Reproduce the records exactly through the line with "substituting for Ta".

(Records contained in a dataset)
'''

First-principles data

When WV3S2Se6 in P3m1 is calculated with rev-vdW-DF2, the magnetic moment is 0.20 μB per atom.
We ran LDA on Mg6 Mn1 O8 in Fm-3m, #225 (under uniaxial strain of +0.5% in the [001] direction) and found that its magnetic moment is 0.20 μB per atom.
Formula; Theory; Remark; Result
non-crystalline Ge37Si5Se58; r2SCAN+rVV10; a learned potential made the glass; "density 4.412 g/cm³; Young's modulus 22.4 GPa; mean coordination 2.81; mean bond length 2.426 Å; formation energy -0.200 eV/atom"
non-crystalline Si5Se50S45; DFT-r2SCAN; a learned potential made the glass; static dielectric constant 6.06
amorphous Sb50Se27S23; r2SCAN+rVV10; a learned potential made the glass; "density 5.009 g/cm³; Young's modulus 21.9 GPa; mean coordination 2.59; mean bond length 2.641 Å; formation energy -0.133 eV/atom"
non-crystalline 71.7Al2O3-17B2O3-11.3SiO2 (mol%); r2SCAN+rVV10; a learned potential made the glass; "density 2.998 g/cm³; Young's modulus 147 GPa; mean coordination of the cations 4.34; mean bond length 1.747 Å; formation energy -3.07 eV/atom"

| compound | system | functional | isotropic HFCC for ¹³C [MHz] | dipolar part of the ¹³C hyperfine interaction, (A∥ − A$_{iso}$)/2 [MHz] | Voronoi spin population of the atom [electrons] | N$_{s}$↑ − N$_{s}$↓ in the atom's PAW sphere [electrons] | atomic p spin population ρ$_{p}$ (PAW sphere) [electrons] |
|---|---|---|---|---|---|---|---|
| 4H-silicon carbide | point defect V$_{\mathrm{C}}$, 4H polytype, charge -1, spin 1/2, on the quasi-cubic site of C, about Cs symmetry, nucleus: C with 4 Si at 1.86 to 1.89 Å, 1.88 Å from the atom with the most spin, mean of 2 alike | HSE | 5.96 | 1.75 | 0.015 | 0.001 | 0.006 |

Crystal	Symmetry	System	Method	Result
alpha-Ta$_{5}$Si$_{3}$	I4/mcm	Nb substituting for Ta (4-fold site), with 5% niobium	DFT (LDA)	lattice parameter along the a axis 6.465 angstrom; lattice parameter c 11.73 angstrom; mean distance between the dopant and its 4 nearest neighbours 2.531 angstrom; per-atom volume change ΔV/V$_{0}$ 0.046 %
monoclinic Mg$_{3}$Al$_{2}$Si$_{3}$N$_{8}$	Pm	-	DFT-PBEsol	CBM effective mass 0.37 m0
monoclinic Sn$_{3}$PtSe$_{4}$S$_{4}$	C2/m	-	DFT-PBEsol	mean bond length at the S site for 3-fold coordination 2.514 angstrom; mean bond length at the Se site for 3-fold coordination 2.674 angstrom
trigonal Ti$_{3}$CN$_{2}$	P-3m1	-	DFT-PBEsol	formation energy -1.63 eV/atom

Simulation summary

At the PET-OMat-S (machine-learned potential) level, Ti2Au2AlIn (space group P-4m2) shows an elastic stiffness coefficient c44 of 57.67 GPa, a Poisson's ratio (Voigt–Reuss–Hill average) of 0.307, a polycrystalline longitudinal sound velocity of 4.397 km/s, a polycrystalline transverse sound velocity of 2.321 km/s and a Debye temperature (elastic) of 284.4 K.

At the PET-OMat-S (machine-learned potential) level, CuCr3Ta2 (space group R-3m, #166) shows an elastic stiffness coefficient c44 of 80.93 GPa, a Poisson's ratio (Voigt–Reuss–Hill average) of 0.329, a polycrystalline longitudinal sound velocity of 5.278 km/s, a polycrystalline transverse sound velocity of 2.667 km/s and a Debye temperature (elastic) of 371.7 K.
Simulation summary

1. Ba2BiTaO6 (C2/m): HSE06, with r2SCAN's spin-orbit correction computed absorber band gap in the cell 2.95 eV; vs measured: Ba2BiTaO6 (R-3): band gap = 3.2 eV (film, 40 nm, optical absorption)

TPSS gives nickel molybdenum tungsten silicide (Ni2MoWSi8) (space group C222) (remark: doubtful: it includes the strain energy of another functional's geometry) an E_form of -0.1 eV/atom. LDA gives lead hafnium zirconium oxide (Pb3HfZr2O9) (space group P3m1) (remark: doubtful: it includes the strain energy of another functional's geometry) an E_form of -2.8 eV/atom.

'''

→ Answer section:
First-principles data

When WV3S2Se6 in P3m1 is calculated with rev-vdW-DF2, the magnetic moment is 0.20 μB per atom.
We ran LDA on Mg6 Mn1 O8 in Fm-3m, #225 (under uniaxial strain of +0.5% in the [001] direction) and found that its magnetic moment is 0.20 μB per atom.
Formula; Theory; Remark; Result
non-crystalline Ge37Si5Se58; r2SCAN+rVV10; a learned potential made the glass; "density 4.412 g/cm³; Young's modulus 22.4 GPa; mean coordination 2.81; mean bond length 2.426 Å; formation energy -0.200 eV/atom"
non-crystalline Si5Se50S45; DFT-r2SCAN; a learned potential made the glass; static dielectric constant 6.06
amorphous Sb50Se27S23; r2SCAN+rVV10; a learned potential made the glass; "density 5.009 g/cm³; Young's modulus 21.9 GPa; mean coordination 2.59; mean bond length 2.641 Å; formation energy -0.133 eV/atom"
non-crystalline 71.7Al2O3-17B2O3-11.3SiO2 (mol%); r2SCAN+rVV10; a learned potential made the glass; "density 2.998 g/cm³; Young's modulus 147 GPa; mean coordination of the cations 4.34; mean bond length 1.747 Å; formation energy -3.07 eV/atom"

| compound | system | functional | isotropic HFCC for ¹³C [MHz] | dipolar part of the ¹³C hyperfine interaction, (A∥ − A$_{iso}$)/2 [MHz] | Voronoi spin population of the atom [electrons] | N$_{s}$↑ − N$_{s}$↓ in the atom's PAW sphere [electrons] | atomic p spin population ρ$_{p}$ (PAW sphere) [electrons] |
|---|---|---|---|---|---|---|---|
| 4H-silicon carbide | point defect V$_{\mathrm{C}}$, 4H polytype, charge -1, spin 1/2, on the quasi-cubic site of C, about Cs symmetry, nucleus: C with 4 Si at 1.86 to 1.89 Å, 1.88 Å from the atom with the most spin, mean of 2 alike | HSE | 5.96 | 1.75 | 0.015 | 0.001 | 0.006 |

Crystal	Symmetry	System	Method	Result
alpha-Ta$_{5}$Si$_{3}$	I4/mcm	Nb substituting for Ta (4-fold site), with 5% niobium	DFT (LDA)	lattice parameter along the a axis 6.465 angstrom; lattice parameter c 11.73 angstrom; mean distance between the dopant and its 4 nearest neighbours 2.531 angstrom; per-atom volume change ΔV/V$_{0}$ 0.046 %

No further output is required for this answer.